■ BRIEF:
Below are some records. Return exactly the lines from the one containing "Ag4SeTe (Pc), at 1 GPa, relaxed in r2SCAN" through the one containing "Ag4SeTe (Pc), at 1 GPa, relaxed in PBEsol", both included, and only those.

** DATA SECTION follows **

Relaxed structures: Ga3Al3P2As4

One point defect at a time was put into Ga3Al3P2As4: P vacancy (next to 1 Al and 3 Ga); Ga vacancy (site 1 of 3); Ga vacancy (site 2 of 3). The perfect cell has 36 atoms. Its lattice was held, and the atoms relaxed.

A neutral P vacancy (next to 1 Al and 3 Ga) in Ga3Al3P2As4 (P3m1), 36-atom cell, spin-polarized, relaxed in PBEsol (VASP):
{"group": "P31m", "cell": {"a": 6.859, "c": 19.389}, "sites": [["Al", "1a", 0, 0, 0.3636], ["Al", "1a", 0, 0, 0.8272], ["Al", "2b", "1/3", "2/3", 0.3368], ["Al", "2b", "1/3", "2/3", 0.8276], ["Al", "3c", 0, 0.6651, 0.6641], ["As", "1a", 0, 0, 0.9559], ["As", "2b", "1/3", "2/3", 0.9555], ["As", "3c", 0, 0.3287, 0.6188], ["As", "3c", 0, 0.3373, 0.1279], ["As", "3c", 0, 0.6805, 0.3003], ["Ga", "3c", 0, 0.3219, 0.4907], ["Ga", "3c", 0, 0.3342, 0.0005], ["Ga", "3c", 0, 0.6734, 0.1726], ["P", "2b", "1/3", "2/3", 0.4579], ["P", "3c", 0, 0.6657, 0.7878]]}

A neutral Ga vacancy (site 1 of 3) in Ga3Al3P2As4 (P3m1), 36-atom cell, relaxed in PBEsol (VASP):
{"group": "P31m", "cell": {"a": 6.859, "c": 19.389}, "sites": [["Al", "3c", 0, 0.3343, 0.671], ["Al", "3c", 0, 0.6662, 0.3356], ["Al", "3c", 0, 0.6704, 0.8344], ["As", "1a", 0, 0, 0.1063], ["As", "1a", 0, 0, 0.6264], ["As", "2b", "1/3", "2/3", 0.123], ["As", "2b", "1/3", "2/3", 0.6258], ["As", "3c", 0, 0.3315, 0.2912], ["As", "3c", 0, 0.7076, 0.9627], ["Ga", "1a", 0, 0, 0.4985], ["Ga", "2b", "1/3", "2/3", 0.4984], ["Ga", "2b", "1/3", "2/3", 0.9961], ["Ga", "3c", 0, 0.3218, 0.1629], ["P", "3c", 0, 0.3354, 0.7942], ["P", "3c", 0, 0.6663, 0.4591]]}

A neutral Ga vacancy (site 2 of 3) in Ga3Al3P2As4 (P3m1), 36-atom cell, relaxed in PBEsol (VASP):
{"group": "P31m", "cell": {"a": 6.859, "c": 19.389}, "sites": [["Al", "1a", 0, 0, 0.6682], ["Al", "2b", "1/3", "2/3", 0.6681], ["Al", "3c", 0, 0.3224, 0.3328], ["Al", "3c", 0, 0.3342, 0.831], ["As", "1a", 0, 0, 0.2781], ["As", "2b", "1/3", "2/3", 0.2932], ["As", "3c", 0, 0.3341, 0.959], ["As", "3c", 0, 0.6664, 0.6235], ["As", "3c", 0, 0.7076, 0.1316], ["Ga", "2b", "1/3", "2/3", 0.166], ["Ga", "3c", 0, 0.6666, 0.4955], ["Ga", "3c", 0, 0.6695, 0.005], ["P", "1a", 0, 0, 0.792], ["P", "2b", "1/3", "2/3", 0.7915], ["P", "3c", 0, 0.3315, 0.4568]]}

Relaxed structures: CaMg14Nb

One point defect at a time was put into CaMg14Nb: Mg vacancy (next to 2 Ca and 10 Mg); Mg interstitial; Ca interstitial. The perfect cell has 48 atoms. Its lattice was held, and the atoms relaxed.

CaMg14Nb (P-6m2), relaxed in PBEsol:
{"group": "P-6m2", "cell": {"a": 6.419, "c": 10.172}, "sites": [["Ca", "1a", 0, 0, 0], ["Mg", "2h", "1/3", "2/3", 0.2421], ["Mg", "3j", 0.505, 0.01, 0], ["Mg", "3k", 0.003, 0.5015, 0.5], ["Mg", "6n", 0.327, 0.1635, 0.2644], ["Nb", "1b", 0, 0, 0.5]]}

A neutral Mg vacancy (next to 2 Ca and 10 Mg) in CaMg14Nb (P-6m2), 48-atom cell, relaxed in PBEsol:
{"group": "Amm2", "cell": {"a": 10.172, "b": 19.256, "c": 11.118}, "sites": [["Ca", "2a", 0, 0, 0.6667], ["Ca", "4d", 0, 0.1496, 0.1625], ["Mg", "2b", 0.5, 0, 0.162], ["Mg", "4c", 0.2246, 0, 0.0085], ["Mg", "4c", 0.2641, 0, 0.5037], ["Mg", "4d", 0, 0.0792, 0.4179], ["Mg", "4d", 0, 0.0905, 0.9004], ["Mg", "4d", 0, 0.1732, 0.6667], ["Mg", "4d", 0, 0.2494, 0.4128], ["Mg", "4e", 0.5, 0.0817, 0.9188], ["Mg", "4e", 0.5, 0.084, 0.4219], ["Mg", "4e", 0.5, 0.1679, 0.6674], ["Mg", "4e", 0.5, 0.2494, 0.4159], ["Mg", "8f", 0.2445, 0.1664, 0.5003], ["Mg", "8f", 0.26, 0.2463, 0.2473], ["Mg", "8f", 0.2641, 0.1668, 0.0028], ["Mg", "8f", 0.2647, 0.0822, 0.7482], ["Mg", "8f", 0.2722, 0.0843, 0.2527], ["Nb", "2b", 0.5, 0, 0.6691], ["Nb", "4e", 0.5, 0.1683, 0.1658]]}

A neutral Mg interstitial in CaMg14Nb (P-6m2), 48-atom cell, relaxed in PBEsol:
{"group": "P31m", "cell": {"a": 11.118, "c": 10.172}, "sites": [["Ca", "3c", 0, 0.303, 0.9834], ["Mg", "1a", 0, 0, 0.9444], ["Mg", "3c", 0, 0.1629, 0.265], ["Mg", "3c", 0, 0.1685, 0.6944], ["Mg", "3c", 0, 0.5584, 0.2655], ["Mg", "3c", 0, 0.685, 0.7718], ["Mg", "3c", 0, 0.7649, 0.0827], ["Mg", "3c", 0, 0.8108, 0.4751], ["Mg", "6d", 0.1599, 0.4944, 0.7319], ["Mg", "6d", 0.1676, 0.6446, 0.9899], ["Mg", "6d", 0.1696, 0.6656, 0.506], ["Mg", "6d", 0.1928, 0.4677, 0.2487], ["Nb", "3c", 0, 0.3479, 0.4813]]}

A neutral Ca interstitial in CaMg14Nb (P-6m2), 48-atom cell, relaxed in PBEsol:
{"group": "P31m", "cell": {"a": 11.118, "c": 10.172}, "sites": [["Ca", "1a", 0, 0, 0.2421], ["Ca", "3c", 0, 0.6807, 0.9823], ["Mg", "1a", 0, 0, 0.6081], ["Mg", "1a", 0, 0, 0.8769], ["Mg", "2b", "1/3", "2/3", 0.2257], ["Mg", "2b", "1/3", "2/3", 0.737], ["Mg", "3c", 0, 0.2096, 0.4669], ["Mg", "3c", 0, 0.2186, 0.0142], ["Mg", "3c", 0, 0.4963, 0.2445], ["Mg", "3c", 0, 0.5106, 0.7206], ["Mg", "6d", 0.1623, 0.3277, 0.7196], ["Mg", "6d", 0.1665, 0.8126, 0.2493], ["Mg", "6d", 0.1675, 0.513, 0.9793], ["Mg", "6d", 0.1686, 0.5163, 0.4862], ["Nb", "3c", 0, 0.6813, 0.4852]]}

** End of DATA SECTION **
** DATA SECTION follows **

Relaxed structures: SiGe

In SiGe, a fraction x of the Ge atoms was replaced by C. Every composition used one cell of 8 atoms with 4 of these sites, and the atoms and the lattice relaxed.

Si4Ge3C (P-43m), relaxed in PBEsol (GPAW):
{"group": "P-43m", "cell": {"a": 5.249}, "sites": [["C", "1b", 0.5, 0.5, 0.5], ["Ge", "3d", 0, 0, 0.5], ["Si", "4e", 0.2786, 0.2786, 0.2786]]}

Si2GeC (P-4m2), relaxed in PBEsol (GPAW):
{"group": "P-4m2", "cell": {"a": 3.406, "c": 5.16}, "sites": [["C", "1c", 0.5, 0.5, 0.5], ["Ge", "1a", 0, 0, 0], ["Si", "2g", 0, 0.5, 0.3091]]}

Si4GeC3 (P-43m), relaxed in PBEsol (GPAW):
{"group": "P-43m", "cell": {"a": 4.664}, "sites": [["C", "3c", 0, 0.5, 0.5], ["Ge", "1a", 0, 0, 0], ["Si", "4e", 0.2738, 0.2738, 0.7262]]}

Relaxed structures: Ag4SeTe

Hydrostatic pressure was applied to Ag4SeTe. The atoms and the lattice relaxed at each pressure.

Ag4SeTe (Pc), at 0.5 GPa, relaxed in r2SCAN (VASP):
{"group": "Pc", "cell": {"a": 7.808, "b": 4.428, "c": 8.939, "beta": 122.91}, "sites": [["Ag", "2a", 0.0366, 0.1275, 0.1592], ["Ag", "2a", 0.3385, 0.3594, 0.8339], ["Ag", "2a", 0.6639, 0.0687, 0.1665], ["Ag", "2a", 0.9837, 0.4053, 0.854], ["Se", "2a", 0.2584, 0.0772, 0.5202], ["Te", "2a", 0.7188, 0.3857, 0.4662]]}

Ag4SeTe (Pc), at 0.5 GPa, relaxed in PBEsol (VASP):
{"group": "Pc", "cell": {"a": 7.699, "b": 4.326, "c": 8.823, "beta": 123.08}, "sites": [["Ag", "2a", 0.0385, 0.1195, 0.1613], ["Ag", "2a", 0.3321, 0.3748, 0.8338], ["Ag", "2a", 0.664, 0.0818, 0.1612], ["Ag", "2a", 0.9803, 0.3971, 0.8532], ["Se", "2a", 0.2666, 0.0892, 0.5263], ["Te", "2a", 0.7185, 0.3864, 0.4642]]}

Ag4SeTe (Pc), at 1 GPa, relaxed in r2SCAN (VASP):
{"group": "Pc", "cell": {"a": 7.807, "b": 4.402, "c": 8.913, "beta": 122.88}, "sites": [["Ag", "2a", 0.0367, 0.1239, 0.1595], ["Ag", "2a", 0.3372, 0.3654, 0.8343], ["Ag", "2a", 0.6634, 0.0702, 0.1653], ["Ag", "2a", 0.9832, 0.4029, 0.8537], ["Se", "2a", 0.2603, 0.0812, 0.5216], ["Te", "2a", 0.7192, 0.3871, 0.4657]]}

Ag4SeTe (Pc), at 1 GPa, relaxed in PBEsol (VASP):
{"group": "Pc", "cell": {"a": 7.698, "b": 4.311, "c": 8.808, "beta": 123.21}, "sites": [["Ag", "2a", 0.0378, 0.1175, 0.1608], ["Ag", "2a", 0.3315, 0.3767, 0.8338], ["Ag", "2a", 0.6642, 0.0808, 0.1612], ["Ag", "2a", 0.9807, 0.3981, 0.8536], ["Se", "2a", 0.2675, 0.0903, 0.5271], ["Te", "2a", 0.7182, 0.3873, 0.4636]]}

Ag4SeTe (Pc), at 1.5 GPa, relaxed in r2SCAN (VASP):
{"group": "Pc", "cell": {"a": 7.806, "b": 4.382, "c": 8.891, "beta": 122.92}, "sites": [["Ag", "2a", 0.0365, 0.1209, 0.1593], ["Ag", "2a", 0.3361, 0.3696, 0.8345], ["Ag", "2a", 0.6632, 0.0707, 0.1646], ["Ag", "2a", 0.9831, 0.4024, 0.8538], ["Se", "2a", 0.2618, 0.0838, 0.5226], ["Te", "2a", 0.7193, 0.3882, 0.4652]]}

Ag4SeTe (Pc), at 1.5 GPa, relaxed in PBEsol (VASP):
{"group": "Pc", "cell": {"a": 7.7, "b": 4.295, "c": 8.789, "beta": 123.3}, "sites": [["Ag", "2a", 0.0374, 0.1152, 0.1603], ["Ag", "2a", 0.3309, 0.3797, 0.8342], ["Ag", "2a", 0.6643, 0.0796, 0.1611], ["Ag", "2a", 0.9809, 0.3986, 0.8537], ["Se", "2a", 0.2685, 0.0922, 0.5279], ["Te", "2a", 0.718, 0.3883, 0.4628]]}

** End of DATA SECTION **

■ OUTPUT FOR THIS EXERCISE:
Ag4SeTe (Pc), at 1 GPa, relaxed in r2SCAN (VASP):
{"group": "Pc", "cell": {"a": 7.807, "b": 4.402, "c": 8.913, "beta": 122.88}, "sites": [["Ag", "2a", 0.0367, 0.1239, 0.1595], ["Ag", "2a", 0.3372, 0.3654, 0.8343], ["Ag", "2a", 0.6634, 0.0702, 0.1653], ["Ag", "2a", 0.9832, 0.4029, 0.8537], ["Se", "2a", 0.2603, 0.0812, 0.5216], ["Te", "2a", 0.7192, 0.3871, 0.4657]]}

Ag4SeTe (Pc), at 1 GPa, relaxed in PBEsol (VASP):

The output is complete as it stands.